Nickel-and-Dimed to Life: Franchise Tax, Registered Agents and Filing Fees
Early stage startups understandably seek to minimize corporate overhead and devote every penny to customer development, engineering, marketing and so forth. Nevertheless, if you want or need the benefits of a business entity such as a corporation or LLC, there are some unavoidable expenses associated with their “care and feeding.” (Legal expenses are outside the scope of this post; my “manifesto” on the subject can be found at Quora.)
I previously wrote about the unpleasant (and misleading) franchise tax bill that arrives on the doorstep of new Delaware corporations this time of year. Franchise tax has nothing to do with “franchises” in the colloquial sense such as fast-food restaurants. Rather, it is a state’s way of charging a business entity for the privilege of doing business as a separate legal “person” from its owners. In states such as California, it also serves as a vehicle for imposing a corporate income tax.
Without delving into the complexities of corporate taxation, it makes sense to divide companies into two categories: Profitable (by tax accounting definitions) vs. loss-generating. Profitable companies, in general, need to calculate state taxes by applying a percentage or formula to the company’s net income in a given tax year. (That said, Delaware has its own methods based on either the number of authorized shares or the assumed par value capital of the company, which is calculated using total gross assets, not income.) Most startups generate operating losses in their first years of business, putting them in a position to pay only the minimum annual franchise tax in the relevant state(s). As of this writing, that figure is $800 in California and $75 or $350 in Delaware depending on the method used.

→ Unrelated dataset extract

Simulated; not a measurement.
{"molecule": "Ni(OMe)2", "what": "How dimethoxonickel ionises, takes up an electron and breaks into ions, in the gas", "formula": "C2H6NiO2", "ligands": {"OMe": "methoxo"}, "about": "Each species is calculated as one molecule in vacuum, in its lowest form found. Molecules are chosen to fill series, and some have never been made.", "series": ["The ions of M(OMe)2, in the gas", "The ions of NiX2, in the gas", "Ions by the loss of OMe from M(OMe)2, in the gas", "Ions by the loss of X from NiX2, in the gas"], "method": {"program": "PySCF 2.15.1, with density fitting. Our own code converges most of its orbitals, by direct minimisation, moves the atoms, and does some of its sums in a faster order.", "structures": "Relaxed in ωB97X-D3(BJ) and def2-TZVP (def2-SVP on C and H past 12 atoms), with core potentials beyond Kr, and with diffuse s and p functions for an anion. Differences of its forces gave the harmonic vibrations.", "search": "A neutral's shapes, conformers and spins were searched with the learned potential OrbMol-v2, and then with DFT. Each ion was relaxed in its likely spins, first in def2-SVP, from the neutral's structure, from forms that the potential proposed and, with up to 8 atoms, from stretched and bent ones. It's the lowest form that any start reached, even if its bonds changed. Other isomers weren't searched for, and may lie lower.", "energies": "Differences of single points on those structures, with all electrons and scalar relativity (X2C), in x2c-TZVPPall with diffuse s, p and d functions (on H, x2c-TZVPall with a diffuse s). Each electronic state is the lowest found in ωB97X-D3(BJ), and the other methods start from it. Open shells are unrestricted, and so is a singlet where that was found to lower it. The main method is ωB97M-V, whose VV10 term is added after convergence, and B2GP-PLYP is a double hybrid. Each species has the spin that is lowest in ωB97M-V, unless all three other functionals put another lower. PBE0, and r²SCAN more so, tend to spread a hole or an extra electron too widely, which makes such ions too stable. An anion counts only if it holds its electron, in ωB97M-V and at its own structure, since the energy of one that doesn't depends on the basis.", "CCSD(T)": "On BHandHLYP's determinant of the same state, in x2c-QZVPPall with diffuse s to f functions (on H, x2c-TZVPPall with diffuse s and p). The empty orbitals are cut to the natural ones with fillings over about 10⁻⁴, and MP2 adds the rest. The valence is correlated, with the outer core of groups 1 to 12 and the filled d shell of groups 13 and 14. It isn't extrapolated to a complete basis.", "shared_terms": "Every method's value includes the same spin–orbit shift, from two-component X2C with Boettger's screening, in a split-valence basis, with 30% exact and 70% non-collinear Slater exchange, whose spin part is scaled where a transition metal's spin would otherwise change. In tests that scaling itself lowered a state by up to 0.14 eV (2% of an ionisation energy), and which states had it isn't recorded. The shift can also miss much of a degenerate level's lowering, which matters most in small radicals of heavy metals. Adiabatic values and thresholds are for 0 K, with the same unscaled zero-point energies. Vertical ones have none. An affinity is positive where the anion lies below the neutral.", "neutrals_whose_search_was_refined_in_PBE0-D3(BJ)_in_dft": ["OCH3"]}, "checks_against_measurements": ["On 24 measured vertical ionisation energies of transition metals' compounds (d⁰ and d¹⁰ halides and oxides, metallocenes and two carbonyls), ωB97M-V is off by a mean of 0.22 eV (2.3%), which passes the limit of 5% that was set beforehand, as do its trends. It had no case like this one, so this counts as unchecked.", "On 23 measured adiabatic ionisation energies of transition metals' compounds (small oxides, carbonyls, Cp compounds and three monofluorides), ωB97M-V is off by a mean of 0.22 eV (2.9%), which passes the limit of 5% that was set beforehand, as do its trends. It had no case like this one, so this counts as unchecked.", "On 35 measured adiabatic electron affinities of transition metals' compounds (mostly oxides and carbonyls, with only two halides), ωB97M-V is off by a mean of 0.21 eV (9.9%), which passes the limit of 12% that was set beforehand, as do its trends. That is provisional, since 1 more, among the largest, hadn't ended. Its mean signed error is -5.6%, and its largest is 0.82 eV. Its differences between related molecules are 34% off, and 68 of the 69 that are clearly not zero have the right sign. The other methods' mean errors are PBE0-D3(BJ) 9.5% on 35, r²SCAN-D4 10.9% on 35, B2GP-PLYP-D3(BJ) 18.6% on 35, CCSD(T) 4.9% on 30.", "On 14 measured vertical detachment energies (two thirds of them of metal halides' closed-shell anions), ωB97M-V is off by a mean of 0.13 eV (2.7%), but that is too few to judge. It gave no value for 1 more. Its mean signed error is -2.0%, and its largest is 0.22 eV. Its differences between related molecules are 17% off, and 5 of the 5 that are clearly not zero have the right sign. The other methods' mean errors are PBE0-D3(BJ) 11.1% on 14, r²SCAN-D4 15.0% on 14, B2GP-PLYP-D3(BJ) 5.4% on 14, CCSD(T) 1.2% on 14.", "On 16 measured thresholds of dissociative ionisation (of halomethanes, three hydrides and three carbonyls), ωB97M-V is off by a mean of 0.25 eV (2.1%), which passes the limit of 3% that was set beforehand, as do its trends. It had no case like this one, so this counts as unchecked.", "Vertical affinities and the other thresholds have no check of their own."], "check_of_the_search": "120 of these molecules, of up to 25 atoms, were drawn at random and calculated again from other starts, with twice the search. Of 63 main-group ones, 59 kept their ionisation energies and adiabatic affinity within 0.05 eV (about 0.5% of an ionisation energy), and in 1 a value changed by over 0.2 eV or only one search found the ion. Of 57 with a transition metal, 54 kept their ionisation energies and adiabatic affinity within 0.05 eV (about 0.5% of an ionisation energy), and in none a value changed by over 0.2 eV or only one search found the ion.", "check_in_a_second_code": "Psi4 1.11 repeated ωB97M-V's single points for 56 small molecules drawn at random, from its own first guess and with no search for the electronic state. Of 99 adiabatic ionisation energies and affinities, 88 agree within 0.02 eV (about 0.2% of an ionisation energy, or 1% of an affinity), and 9 differ by over 0.1 eV. In 8 of those Psi4's total energies are the higher, as they would be if it stopped in a higher state. The median difference is 0.3 meV. ", "doubts": ["Some of these results are doubtful; see the notes after them."], "ionisation": {"vertical_ionisation_energy":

Which are the relevant states? Sometimes this is an obvious question, other times a fiendishly complex one. The short answer is that a company will be taxed in the state in which it is incorporated and in each state in which it is found to be doing business. States have their own ways of determining whether a company incorporated elsewhere is deemed to be doing business in the state, in which case they are required to qualify or register as a “foreign” (meaning out-of-state) corporation. Common tests include having employees, assets or facilities located in a given state or making sales by shipping a product to residents of that state.
To use a concrete example, consider an Internet startup headquartered in San Francisco with one or two designers or developers working remotely from New York. If it organizes as a California corporation, it will pay $800 minimum annual franchise tax in California. If the team members working in New York are deemed to create enough of a presence there that the company is “doing business” in the state (evaluated under NY law), the company will be required to file an “application for authority” with the State of New York as a “foreign” corporation and pay NY state tax accordingly. If the startup chooses to organize as a Delaware corporation, it will pay minimum Delaware franchise tax ($75 or $350 depending on the method used) and it will need to qualify as a foreign corporation with the California Secretary of State, paying the same minimum franchise tax in California ($800), plus it may also need to register and pay tax in NY as described above.

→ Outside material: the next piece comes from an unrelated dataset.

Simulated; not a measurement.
{"formula": "KLiReBr6", "space_group": "P-31c", "property": "magnetic ground state among collinear orders", "method": {"name": "r²SCAN+rVV10", "program": "dft", "known_error": "On insulators without a U in our tests, it told rightly whether a magnet has a net moment or is an antiferromagnet in 124 of 135, missed measured ordered moments by 0.4 μB on average, and gave an order to 9 of 22 that really have none. Its competing phases and elements may have used any of our builds. Put on one zero, their energies agreed within 0.13 meV per atom in nine of ten, but about one magnetic run in fifty ended in another state."}, "notes": ["The moments are spins alone, and a site's is that within a sphere whose radius is about 0.4 of its atom's shortest bond. That holds only a third to three quarters of a 4d or 5d ion's spin.", "The values with spin–orbit coupling rest on a further run, with no atom moved and the spins started along c. All the others leave it out.", "Without a U, the gap in r²SCAN+rVV10 of a compound with moments on an open d shell can be several times too narrow.", "With spin–orbit coupling a gap in r²SCAN+rVV10 is usually too narrow, so it needn't be nearer the real one than the gap without.", "The magnetic orders were compared without spin–orbit coupling, which is strong on Re, and can change which is lowest.", "The nearest spins form triangles, whose three spins can't all be opposed. So a non-collinear order, which this search leaves out, may be lower."], "caution": "Some of these results are doubtful; see the notes after them.", "values": {"magnetic_order": "antiferromagnetic", "kind_of_order_is_decided_in_this_method": true, "net_moment_μB_per_formula_unit": 0.0, "site_moments_μB": {"Re": [1.97, -1.97], "Br": [0.04, -0.04]}, "with_spin_orbit": {"sizes_of_spin_moments_μB": {"Re": 1.92}}, "without_it_on_the_same_k_points": {"sizes_of_spin_moments_μB": {"Re": 1.97}}, "list_of_orders": [{"order": "the ground state's order (spins opposed in 2/3 of the Re–Re pairs at 6.77 Å and 2/3 at 8.00 Å)", "energy_meV_per_magnetic_atom": -5.2}, {"order": "spins opposed in 2/3 of the Re–Re pairs at 6.77 Å and half at 8.00 Å", "energy_meV_per_magnetic_atom": -5.0}, {"order": "spins opposed in 2/3 of the Re–Re pairs at 6.77 Å and 1/3 at 8.00 Å", "energy_meV_per_magnetic_atom": -5.0}, {"order": "spins opposed in none of the Re–Re pairs at 6.77 Å and all at 8.00 Å", "energy_meV_per_magnetic_atom": -1.7}, {"order": "parallel spins", "energy_meV_per_magnetic_atom": 0}]}, "structure": {"cell": {"a": 6.773, "c": 13.948}, "sites": [["K", "2b", 0, 0, 0], ["Li", "2c", "1/3", "2/3", 0.25], ["Re", "2d", "2/3", "1/3", 0.25], ["Br", "12i", 0.0195, 0.376, 0.6451]], "relaxed_in": "r²SCAN+rVV10", "starting_structure": "a calculated one from the Alexandria database"}, "ground_state": {"method": "r²SCAN+rVV10", "program": "dft", "energy_above_hull_meV_per_atom": 49}, "notes_on_the_results": {"notes": ["By their coarse meshes of k-points, the list's energies can be several meV off.", "Spins are opposed in 2/3 of the Re–Re pairs at 6.77 Å and in 2/3 at 8.00 Å. The spins form alternating (110) layers, 3.4 Å apart. With its spins parallel, the net moment is 3.00 μB per formula unit, which counts the spin outside the spheres too.", "This is the lowest state found from seven collinear starts. The list's distances and energies, per Re, are from rougher runs with fewer k-points, on the structure relaxed from parallel spins. With the full k-points, and relaxed only where that promised a gain, this state lies 5.2 meV per Re below parallel spins. Relaxing this order promised next to no gain, so its structure is the one to which the parallel start relaxed. The list leaves out further states, from −0.9 up.", "The ground state's band edges weren't searched for again with spin–orbit coupling, so its gap with that may be too wide."]}}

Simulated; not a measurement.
{"material": "amorphous Y₂Zn₂O₅ on GaN", "family": "amorphous insulators on GaN and silicon carbide", "design": {"channel": "GaN", "host": "Zn", "guest": "Y", "share": 0.5, "nitrogen": 0}, "what": "one periodic stack of amorphous Y₂Zn₂O₅ and GaN(0001), with two interfaces", "formula": "Ga120Y26Zn26H18N120O74", "method": "Quenched from the melt with the learned potential PET-MAD, and partly relaxed in r²SCAN with the channel's inner planes held. The barriers use this stack's line-up, HSE06 edges for the channel, and dielectric-dependent PBE0 edges for the vibrating glass. The channel is two mirrored halves, whose backs are capped with hydrogen and face each other across a gap.", "check_against_measurements": {"summary": "Barriers for holes were compared with 18 photoemission values from three groups, mostly of simple oxides on GaN. A change of insulator within one group's values was 0.63 eV off, against 1.03 eV for predicting no change, but among the metal oxides alone it was hardly better than predicting no change. Barriers for electrons failed the same check (1.6 eV off, no better than no change), and oxynitrides, the interface's own dipole and the other properties are unchecked.", "properties": {"barrier for holes": {"bar": "missed, with an error in a change of 0.63 eV, where 0.5 was allowed and predicting no change gives 1.03", "least_change_taken_as_resolved": "0.65 eV"}}, "failed": {"barrier for electrons": "an error in a change of 1.63 eV, against a bar of 0.50 and 1.60 for predicting no change"}}, "known_limit": "Against 12 measured cases on GaN and SiC, ten of this method's conduction edges were within about 0.8 eV, as often high as low. MgO's was about 3 eV too low, and that of an oxide of Al and Ti 1.5 eV too high. So a change in the barrier for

If a company is not physically present in a state (usually the case with Delaware corporations), it must appoint a local business to serve as agent for service of process. Many service providers compete to offer this service, which does double duty as a filing agent, meaning the service will also hand-file documents, retrieve certified copies and order certificates of good standing from the Secretary of State’s office. From the state’s point of view, requiring a registered agent improves corporate accountability by enabling residents to file suit against foreign corporations without leaving the state. It also facilitates the collection of taxes.

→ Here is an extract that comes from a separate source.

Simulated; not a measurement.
{"formula": "C4H18N2O9P2Zn", "space_group": "P-1", "property": "electric field gradients and quadrupole couplings", "method": {"name": "r²SCAN+rVV10", "program": "dft", "known_error": "In our tests on 74 crystals, 83 quadrupole couplings of various elements lay typically 10% from the measured ones, and within 25% four times in five, though small ones can be far off."}, "notes": ["The gradients are for atoms at rest. Vzz is the tensor's principal value of largest size. A coupling is the size of eQVzz/h, for the isotope's tabulated quadrupole moment Q (Stone, IAEA, INDC(NDS)-0833, 2021). A site's number counts its element's sites in the structure's order.", "Our tests had no ²H, and no ¹⁴N in a molecule. Where water or a CH₃, NH₃ or NH₄ group turns, a measured coupling is an average, and can be far smaller.", "The remaining notes are on the crystal's structure and ground state.", "The gap in r²SCAN+rVV10 is typically 20 to 30% too narrow, by our tests."], "caution": "Some of these results are doubtful; see the notes after them.", "values": {"sites": {"N1": {"Vzz_1e21_V_per_m2": 2.86, "asymmetry": 0.87, "Vzz_axis": "at 89° to the line to its nearest atom, an H", "isotope": "14N", "quadrupole_coupling_size_MHz": 1.41, "highest_NQR_line_MHz": 1.37}, "N2": {"Vzz_1e21_V_per_m2": 3.47, "asymmetry": 0.92, "Vzz_axis": "at 89° to the line to its nearest atom, an H", "isotope": "14N", "quadrupole_coupling_size_MHz": 1.71, "highest_NQR_line_MHz": 1.68}, "H1": {"Vzz_1e21_V_per_m2": 2.61, "asymmetry": 0.06, "isotope": "2H", "quadrupole_coupling_size_MHz": 0.18, "highest_NQR_line_MHz": 0.138}, "H2": {"Vzz_1e21_V_per_m2": 2.02, "asymmetry": 0.16, "isotope": "2H", "quadrupole_coupling_size_MHz": 0.14, "highest_NQR_line_MHz": 0.11}, "H3": {"Vzz_1e21_V_per_m2": 2.67, "asymmetry": 0.1, "isotope": "2H", "quadrupole_coupling_size_MHz": 0.184, "highest_NQR_line_MHz": 0.143}, "H4": {"Vzz_1e21_V_per_m2": 2.35, "asymmetry": 0.07, "isotope": "2H", "quadrupole_coupling_size_MHz": 0.163, "highest_NQR_line_MHz": 0.125}, "H5": {"Vzz_1e21_V_per_m2": 2.63, "asymmetry": 0.08, "isotope": "2H", "quadrupole_coupling_size_MHz": 0.182, "highest_NQR_line_MHz": 0.14}, "H6": {"Vzz_1e21_V_per_m2": 3.56, "asymmetry": 0.11, "isotope": "2H", "quadrupole_coupling_size_MHz": 0.246, "highest_NQR_line_MHz": 0.191}, "H7": {"Vzz_1e21_V_per_m2": 2.65, "asymmetry": 0.08, "isotope": "2H", "quadrupole_coupling_size_MHz": 0.183, "highest_NQR_line_MHz": 0.141}, "H8": {"Vzz_1e21_V_per_m2": 2.69, "asymmetry": 0.09, "isotope": "2H", "quadrupole_coupling_size_MHz": 0.186, "highest_NQR_line_MHz": 0.144}, "H9": {"Vzz_1e21_V_per_m2": 2.73, "asymmetry": 0.07, "isotope": "2H", "quadrupole_coupling_size_MHz": 0.189, "highest_NQR_line_MHz": 0.145}, "H10": {"Vzz_1e21_V_per_m2": 3.16, "asymmetry": 0.12, "isotope": "2H", "quadrupole_coupling_size_MHz": 0.219, "highest_NQR_line_MHz": 0.17}, "H11": {"Vzz_1e21_V_per_m2": 2.06, "asymmetry": 0.05, "isotope": "2H", "quadrupole_coupling_size_MHz": 0.142, "highest_NQR_line_MHz": 0.109}, "H12": {"Vzz_1e21_V_per_m2": 2.64, "asymmetry": 0.07, "isotope": "2H", "quadrupole_coupling_size_MHz": 0.183, "highest_NQR_line_MHz": 0.14}, "H13": {"Vzz_1e21_V_per_m2": 2.06, "asymmetry": 0.17, "isotope": "2H", "quadrupole_coupling_size_MHz": 0.143, "highest_NQR_line_MHz": 0.113}, "H14": {"Vzz_1e21_V_per_m2": 2.72, "asymmetry": 0.09, "isotope": "2H", "quadrupole_coupling_size_MHz": 0.188, "highest_NQR_line_MHz": 0.145}, "H15": {"Vzz_1e21_V_per_m2": 2.69, "asymmetry": 0.08, "isotope": "2H", "quadrupole_coupling_size_MHz": 0.186, "highest_NQR_line_MHz": 0.143}, "H16": {"Vzz_1e21_V_per_m2": 2.7, "asymmetry": 0.08, "isotope": "2H", "quadrupole_coupling_size_MHz": 0.186, "highest_NQR_line_MHz": 0.144}, "H17": {"Vzz_1e21_V_per_m2": 2.53, "asymmetry": 0.08, "isotope": "2H", "quadrupole_coupling_size_MHz": 0.175, "highest_NQR_line_MHz": 0.135}, "H18": {"Vzz_1e21_V_per_m2": 2.33, "asymmetry": 0.04, "isotope": "2H", "quadrupole_coupling_size_MHz": 0.161, "highest_NQR_line_MHz": 0.122}, "Zn": {"Vzz_1e21_V_per_m2": -2.12, "asymmetry": 0.36, "isotope": "67Zn", "quadrupole_coupling_size_MHz": 6.26, "highest_NQR_line_MHz": 1.83}, "C1": {"Vzz_1e21_V_per_m2": 3.61, "asymmetry": 0.41}, "C2": {"Vzz_1e21_V_per_m2": 3.94, "asymmetry": 0.0}, "C3": {"Vzz_1e21_V_per_m2": 3.74, "asymmetry": 0.01}, "C4": {"Vzz_1e21_V_per_m2": 3.37, "asymmetry": 0.44}, "P1": {"Vzz_1e21_V_per_m2": 2.66, "asymmetry": 0.39}, "P2": {"Vzz_1e21_V_per_m2": 2.78, "asymmetry": 0.73}, "O1": {"Vzz_1e21_V_per_m2": 10.5, "asymmetry": 0.87, "isotope": "17O", "quadrupole_coupling_size_MHz": 6.53, "highest_NQR_line_MHz": 1.76}, "O2": {"Vzz_1e21_V_per_m2": 9.3, "asymmetry": 0.34, "isotope": "17O", "quadrupole_coupling_size_MHz": 5.76, "highest_NQR_line_MHz": 1.69}, "O3": {"Vzz_1e21_V_per_m2": 8.26, "asymmetry": 0.41, "isotope": "17O", "quadrupole_coupling_size_MHz": 5.11, "highest_NQR_line_MHz": 1.49}, "O4": {"Vzz_1e21_V_per_m2": 9.17, "asymmetry": 0.28, "isotope": "17O", "quadrupole_coupling_size_MHz": 5.68, "highest_NQR_line_MHz": 1.68}, "O5": {"Vzz_1e21_V_per_m2": -12.5, "asymmetry": 0.84, "isotope": "17O", "quadrupole_coupling_size_MHz": 7.74, "highest_NQR_line_MHz": 2.1}, "O6": {"Vzz_1e21_V_per_m2": 9.23, "asymmetry": 0.3, "isotope": "17O", "quadrupole_coupling_size_MHz": 5.71, "highest_NQR_line_MHz": 1.68}, "O7": {"Vzz_1e21_V_per_m2": 10.6, "asymmetry": 0.91, "isotope": "17O", "quadrupole_coupling_size_MHz": 6.54, "highest_NQR_line_MHz": 1.76}, "O8": {"Vzz_1e21_V_per_m2": 8.84, "asymmetry": 0.47, "isotope": "17O", "quadrupole_coupling_size_MHz": 5.47, "highest_NQR_line_MHz": 1.58}, "O9": {"Vzz_1e21_V_per_m2": 8.58, "asymmetry": 0.31, "isotope": "17O", "quadrupole_coupling_size_MHz": 5.31, "highest_NQR_line_MHz": 1.57}}}, "structure": {"cell": {"a": 8.089, "b": 8.67, "c": 8.737, "alpha": 88.09, "beta": 90.31, "gamma": 90.31}, "sites": [["N", "2i", 0.0309, 0.3049, 0.0979], ["N", "2i", 0.4486, 0.8714, 0.672], ["H", "2i", 0.0343, 0.2811, 0.2148], ["H", "2i", 0.0577, 0.0472, 0.6309], ["H", "2i", 0.0553, 0.4828, 0.8335], ["H", "2i", 0.0759, 0.7417, 0.95], ["H", "2i", 0.1534, 0.5177, 0.1032], ["H", "2i", 0.1246, 0.8324, 0.1912], ["H", "2i", 0.165, 0.1068, 0.0454], ["H", "2i", 0.1696, 0.2562, 0.9006], ["H", "2i", 0.2873, 0.2774, 0.0713], ["H", "2i", 0.2874, 0.7649, 0.1258], ["H", "2i", 0.3222, 0.8622, 0.6449], ["H", "2i", 0.3321, 0.0504, 0.4329], ["H", "2i", 0.3879, 0.6008, 0.9658], ["H", "2i", 0.4004, 0.9119, 0.9021], ["H", "2i", 0.4018, 0.0811, 0.7806], ["H", "2i", 0.4085, 0.0082, 0.1673], ["H", "2i", 0.4624, 0.1667, 0.5458], ["H", "2i", 0.4922, 0.7606, 0.6979], ["Zn", "2i", 0.258, 0.4562, 0.4679], ["C", "2i", 0.0286, 0.4761, 0.08], ["C", "2i", 0.1736, 0.2311, 0.0235], ["C", "2i", 0.4618, 0.9709, 0.8061], ["C", "2i", 0.4604, 0.0725, 0.4659], ["P", "2i", 0.0652, 0.7659, 0.5046], ["P", "2i", 0.4602, 0.4654, 0.7715], ["O", "2i", 0.0102, 0.155, 0.6461], ["O", "2i", 0.0681, 0.3318, 0.4135], ["O", "2i", 0.124, 0.89, 0.6131], ["O", "2i", 0.2109, 0.6725, 0.4505], ["O", "2i", 0.1912, 0.8298, 0.0984], ["O", "2i", 0.3542, 0.3808, 0.6565], ["O", "2i", 0.3382, 0.5717, 0.8628], ["O", "2i", 0.4161, 0.4196, 0.305], ["O", "2i", 0.4555, 0.6478, 0.1174]], "relaxed_in": "r²SCAN+rVV10", "starting_structure": "a measured one from the Crystallography Open Database"}, "ground_state": {"method": "r²SCAN+rVV10", "program": "dft", "energy_above_hull_meV_per_atom": 63, "magnetic_order": "none"}, "notes_on_the_results": {"notes": ["By Löwdin's projections, N1's p orbital along the axis of Vzz holds 1.21 electrons, and the two across it 1.37 each on average; N2's p orbital along the axis of Vzz holds 1.20 electrons, and the two across it 1.38 each on average. These counts move charge from anions to cations, so they compare only between sites with like neighbours, and to about 0.03 electron. In our tests an imbalance of under 0.2 electron followed the gradient poorly.", "Where the asymmetry is near 1, Vzz's sign and axis say little."]}, "run_times": {"this_property": ["r²SCAN+rVV10 single point with electric field gradients (72 atoms, 72 k-points): 35 s on 16 vCPUs (AMD EPYC).", "r²SCAN+rVV10 single point (72 atoms, 72 k-points): 53 s on 16 vCPUs (AMD EPYC).", "Together these used 23 vCPU-minutes."]}}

Most corporate filings made with government agencies involve some kind of filing fee. For example, Delaware charges $89 to file a Certificate of Incorporation for a new company, $50 to obtain a certificate of good standing. The filing agent adds a service charge covering its own role. With a few exceptions, such as some regulatory filings made in connection with securities offerings, filing fees tend to be modest.
Adding it all up, none of these fees or taxes are exorbitant, but it’s important to include and plan for these expenses as part of both start-up and ongoing annual corporate overhead. When in doubt, check with a tax advisor in your state.
This article is for general informational purposes only, not a substitute for professional legal advice. It does not result in the creation of an attorney-client relationship. All opinions expressed are those of the author and do not necessarily represent those of Gust.